From Pine View Farm

“Mark to Market” Again 0

David Weidner at MarketWatch discusses what would happen if you were under water on your mortgage and went to the bank to apply for a second mortgage. Yeah, you’d get invited to leave after the laughter died down. But . . .

Here’s the difference between you and financial institutions. They want to rewrite the rules and say their house of mortgages is worth something, generally whatever they say it’s worth.

You can’t avoid the reality that your house isn’t worth anything in this market. If you should have a financial crisis — say, lose a job, for instance — that house does you no good.

The banks are in the midst of a financial crisis and their assets — all those mortgage securities and other junk — are doing them no good. Mark-to-market is forcing them to write that stuff to zero and get some real assets, preferably cash, into their coffers.

Banks don’t want to accept the truth homeowners have faced about their assets.
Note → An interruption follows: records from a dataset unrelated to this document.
formula  space group  case  functional  remark  result
SiC  F-43m  glide on (111) with slip vector 1/6[11-2], glide set, biaxially stretched by 2% parallel to the slip plane  LDA on r2SCAN geometries  not checked against measurements  unstable stacking fault energy (relaxed only along the normal) 2714 mJ/m²; fault energy after the whole slip (relaxed only along the normal) 21.3 mJ/m²
Zr  P6_3/mmc  glide on (10-10) with slip vector 1/3[-12-10], ε_∥ = +2% (biaxial, in-plane, tension positive)  r²SCAN  not checked against measurements  unstable stacking fault energy (also relaxed sideways) 305 mJ/m²; fraction of the slip at the energy's maximum (also relaxed sideways) 0.61
Ge  Fd-3m  glide on (111) with slip vector 1/2[1-10], shuffle set, normal strain of −3% (negative = compressive), energies as enthalpies at that constant normal stress  HSE06 on r2SCAN geometries  not checked against measurements  unstable stacking fault energy (also relaxed sideways) 1549 mJ/m²
BN  F-43m  glide on (111) with slip vector 1/6[11-2], glide set, biaxially stretched by 2% parallel to the slip plane  PBEsol on r2SCAN geometries  not checked against measurements  unstable stacking fault energy (relaxed only along the normal) 3092 mJ/m²; fault energy after the whole slip (relaxed only along the normal) 231 mJ/m²
AlAs  F-43m  glide on (111) with slip vector 1/2[1-10], shuffle-set slip, 2×10²⁰ conduction electrons per cubic centimeter  HSE06 on r2SCAN geometries  not checked against measurements  unstable stacking fault energy (also relaxed sideways) 1082 mJ/m²
NiSi2  Fm-3m  slip by [100] on (001), between atomic planes 1.39 Å apart, under 3% tensile strain along the plane's normal, counting the work against that constant stress  LDA on r2SCAN geometries  not checked against measurements  unstable stacking fault energy (relaxed only along the normal) 1521 mJ/m²
Si  Fd-3m  glide on (111) with slip vector 1/6[11-2], slip between the narrowly spaced planes (glide set), 10×10²⁰ conduction electrons per cubic centimetre  PBEsol on r2SCAN geometries  not checked against measurements  unstable stacking fault energy (relaxed only along the normal) 1780 mJ/m²; fault energy after the whole slip (relaxed only along the normal) 46.2 mJ/m²
GaSb  F-43m  glide on (111) with slip vector 1/2[1-10], shuffle-set slip, 2×10²⁰ conduction electrons per cubic centimeter  HSE06 on r2SCAN geometries  not checked against measurements; the cell has little or no gap  unstable stacking fault energy (relaxed only along the normal) 1030 mJ/m²
ZnS  F-43m  glide on (111) with slip vector 1/2[1-10], shuffle set, ε_xx = ε_yy = −2% with x and y in the slip plane  PBEsol on r2SCAN geometries  not checked against measurements  unstable stacking fault energy (relaxed only along the normal) 894 mJ/m²
TiAl  P4/mmm  glide on (111) with slip vector 1/2[1-10]  RPBE on r2SCAN geometries  not checked against measurements  unstable stacking fault energy (also relaxed sideways) 493 mJ/m²
AlP  F-43m  glide on (111) with slip vector 1/2[1-10], glide-set slip  r²SCAN  not checked against measurements  unstable stacking fault energy (also relaxed sideways) 1472 mJ/m²; fraction of the slip at the energy's maximum (also relaxed sideways) 0.25
CoSi2  Fm-3m  glide on (111) with slip vector 1/2[1-10], cut at d = 1.54 Å, normal strain ε_⊥ = −3% (tension positive), with the work term of the constant normal stress included  PBEsol on r2SCAN geometries  not checked against measurements  unstable stacking fault energy (relaxed only along the normal) 1788 mJ/m²
Re  P6_3/mmc  glide on (0001) with slip vector 1/3[1-100], 2% in-plane biaxial compression  r²SCAN  not checked against measurements  unstable stacking fault energy (relaxed only along the normal) 738 mJ/m²; fraction of the slip at the energy's maximum (relaxed only along the normal) 0.56; greatest restoring stress (relaxed only along the normal) 12.99 GPa; fault energy after the whole slip (relaxed only along the normal) 205 mJ/m²
Sc  P6_3/mmc  glide on (10-11) with slip vector 1/3[-12-10]  LDA on r2SCAN geometries  not checked against measurements  unstable stacking fault energy (also relaxed sideways) 530 mJ/m²
MoC  P-6m2  slip along [0001] on the (01-10) plane  PBEsol on r2SCAN geometries  not checked against measurements  unstable stacking fault energy (relaxed only along the normal) 2494 mJ/m²
Os  P6_3/mmc  glide on (11-22) with slip vector 1/3[-1-123]  PBEsol on r2SCAN geometries  not checked against measurements  unstable stacking fault energy (also relaxed sideways) 3038 mJ/m²
NiAl  Pm-3m  slip along [001] on the (110) plane  LDA on r2SCAN geometries  not checked against measurements  unstable stacking fault energy (also relaxed sideways) 776 mJ/m²
Ni3Ga  Pm-3m  glide on (111) with slip vector 1/6[11-2], d = 2.04 Å between the atomic planes on either side of the cut  RPBE on r2SCAN geometries  not checked against measurements  unstable stacking fault energy (relaxed only along the normal) 201 mJ/m²; fault energy after the whole slip (relaxed only along the normal) 170 mJ/m²
GeO2  P42/mnm  slip by [10-1] on (101), between atomic planes 0.74 Å apart  PBEsol on r2SCAN geometries  not checked against measurements  unstable stacking fault energy (relaxed only along the normal) 3855 mJ/m²
TiSi2  Cmcm  slip along [100] on the (001) plane, glide plane in the 1.78 Å interlayer gap, a the shortest and b the longest lattice vector  r²SCAN  not checked against measurements  unstable stacking fault energy (also relaxed sideways) 1471 mJ/m²; fraction of the slip at the energy's maximum (also relaxed sideways) 0.71
Ru  Fm-3m  glide on (111) with slip vector 1/6[11-2], slip on the plane next to an existing intrinsic fault, twin nucleation  r²SCAN  not checked against measurements  unstable stacking fault energy (also relaxed sideways, relative to the perfect crystal) 187 mJ/m²; fraction of the slip at the energy's maximum (also relaxed sideways) 0.53
CoAl  Pm-3m  slip along [001] on the (110) plane, 2% in-plane biaxial compression  RPBE on r2SCAN geometries  not checked against measurements  unstable stacking fault energy (relaxed only along the normal) 1796 mJ/m²
GaP  F-43m  slip by 1/2[1-10] on (111), in the shuffle set, with 10×10²⁰ free electrons per cm³  PBEsol on r2SCAN geometries  not checked against measurements  unstable stacking fault energy (also relaxed sideways) 933 mJ/m²
Al  Fm-3m  glide on (111) with slip vector 1/6[11-2]  RPBE on r2SCAN geometries  not checked against measurements  unstable stacking fault energy (relaxed only along the normal) 155 mJ/m²; fault energy after the whole slip (relaxed only along the normal) 118 mJ/m²
IrAl  Pm-3m  glide on (110) with slip vector 1/2[1-11], 2% in-plane biaxial compression  r²SCAN  not checked against measurements; the energy rises all the way to the end  unstable stacking fault energy (relaxed only along the normal) 1270 mJ/m²; fraction of the slip at the energy's maximum (relaxed only along the normal) 1
TiSi  Pnma  slip by [010] on (101), between atomic planes 1.02 Å apart, axes b < c < a  LDA on r2SCAN geometries  not checked against measurements  unstable stacking fault energy (also relaxed sideways) 2079 mJ/m²
W  Im-3m  slip along [001] on the (100) plane  r²SCAN  not checked against measurements  unstable stacking fault energy (relaxed only along the normal) 4007 mJ/m²; fraction of the slip at the energy's maximum (relaxed only along the normal) 0.5; greatest restoring stress (relaxed only along the normal) 40.41 GPa
C  Fd-3m  slip by 1/2[1-10] on (111), in the shuffle set, under 2% compressive biaxial strain in the plane  LDA on r2SCAN geometries  not checked against measurements  unstable stacking fault energy (relaxed only along the normal) 10191 mJ/m²
InP  F-43m  glide on (111) with slip vector 1/2[1-10], shuffle set, ε_xx = ε_yy = −2% with x and y in the slip plane  PBEsol on r2SCAN geometries  not checked against measurements  unstable stacking fault energy (also relaxed sideways) 727 mJ/m²
BAs  F-43m  glide on (111) with slip vector 1/2[1-10], on the shuffle plane  r²SCAN  not checked against measurements  unstable stacking fault energy (also relaxed sideways) 2962 mJ/m²; fraction of the slip at the energy's maximum (also relaxed sideways) 0.5
RuGa  Pm-3m  slip along [001] on the (100) plane  RPBE on r2SCAN geometries  not checked against measurements  unstable stacking fault energy (relaxed only along the normal) 1087 mJ/m²
AlSb  F-43m  glide on (110) with slip vector 1/2[1-10]  PBEsol on r2SCAN geometries  not checked against measurements  unstable stacking fault energy (also relaxed sideways) 871 mJ/m²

DFT results

KNi2CoO6 (C2/m) was studied in r2SCAN+U, where its density equals 4.03 g/cm³ and its energy above competing phases equals -39 meV/atom.

NbPdAu2 (Pmmn, no. 59) was studied in r2SCAN meta-GGA, where its energy of formation equals -0.23 eV per atom.

Within r2SCAN+rVV10, PtHf2N2Br4 (C2/m, no. 12) is found to have a density of 7.19 g/cm³, an energy above competing phases of 93 meV/atom and a cohesive energy of 5.25 eV/atom.

Within r2SCAN meta-GGA, Na4BaSb2 (R-3m) is found to have a net moment of 0.00 μB per atom.

Rb2W4O13 (P1, no. 1) was studied in r2SCAN meta-GGA, where its volume equals 14.8 Å³ per atom.

BaPdHg (P6_3/mmc, no. 194) was studied in anisotropic Eliashberg theory in PBEsol, where its superconducting temperature by anisotropic Eliashberg theory equals 0.0 K.

Within r2SCAN+D4, Au(NH3)Br (P2_1/m, no. 11) is found to have a volume of 14.4 Å³ per atom.

Within r2SCAN meta-GGA, Dy3Al3O8(CO3) (P63/mcm) (no spin) is found to have a volume of 10.7 Å³ per atom.

NaPb2IO6 (Fm-3m) was studied in HSE06, of the electrons alone, at long wavelengths, where its birefringence equals 0.000 and its refractive index equals 2.116.

Pt2CdBi (P-6m2, no. 187) was studied in anisotropic Eliashberg theory in PBEsol, where its superconducting temperature by anisotropic Eliashberg theory equals 0.0 K.

LuFe2B6 (Immm, no. 71) was studied in PBEsol, quasi-harmonic to first order, where its mean linear thermal expansion at 300 K by PBEsol equals 6.3 10⁻⁶/K, its mean linear thermal expansion from 300 to 1000 K by PBEsol equals 8.2 10⁻⁶/K, its mean Grüneisen parameter at 300 K by PBEsol equals 1.45 and its thermal pressure coefficient at 300 K by PBEsol equals 4.66 MPa/K.

Within r2SCANh, FeGa2S4 (P-3m1) is found to have a band gap by r2SCANh of 1.56 eV and an excess of the least direct gap over the band gap by r2SCANh of 0.00 eV.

The banks want to say their assets are worth something even though no one will buy them — at any price.

In a capitalist economy, and, despite the Republicans’ bleating about “socialism” (which does little more than reveal that they don’t know–or don’t want to admit that they know–what socialism is), this is a capitalist economy, things are worth what persons are willing to pay for them.

Assets should not be valued for today based on what somebody thinks someone else might be willing to pay for them at some mythical future date (computing the value of assets based on what someone may pay for them in the future is speculation, not valuation).

There is more to this than Wall Street Banks’ financial concern for not wanting to admit that they have rendered themselves insolvent.

There is the desire of Wall Street Bankers to continue thinking and trying to convince the world that they knew they are doing.

After all, who wants to willingly admit that they have been getting all those bonuses for all those years for blowing it?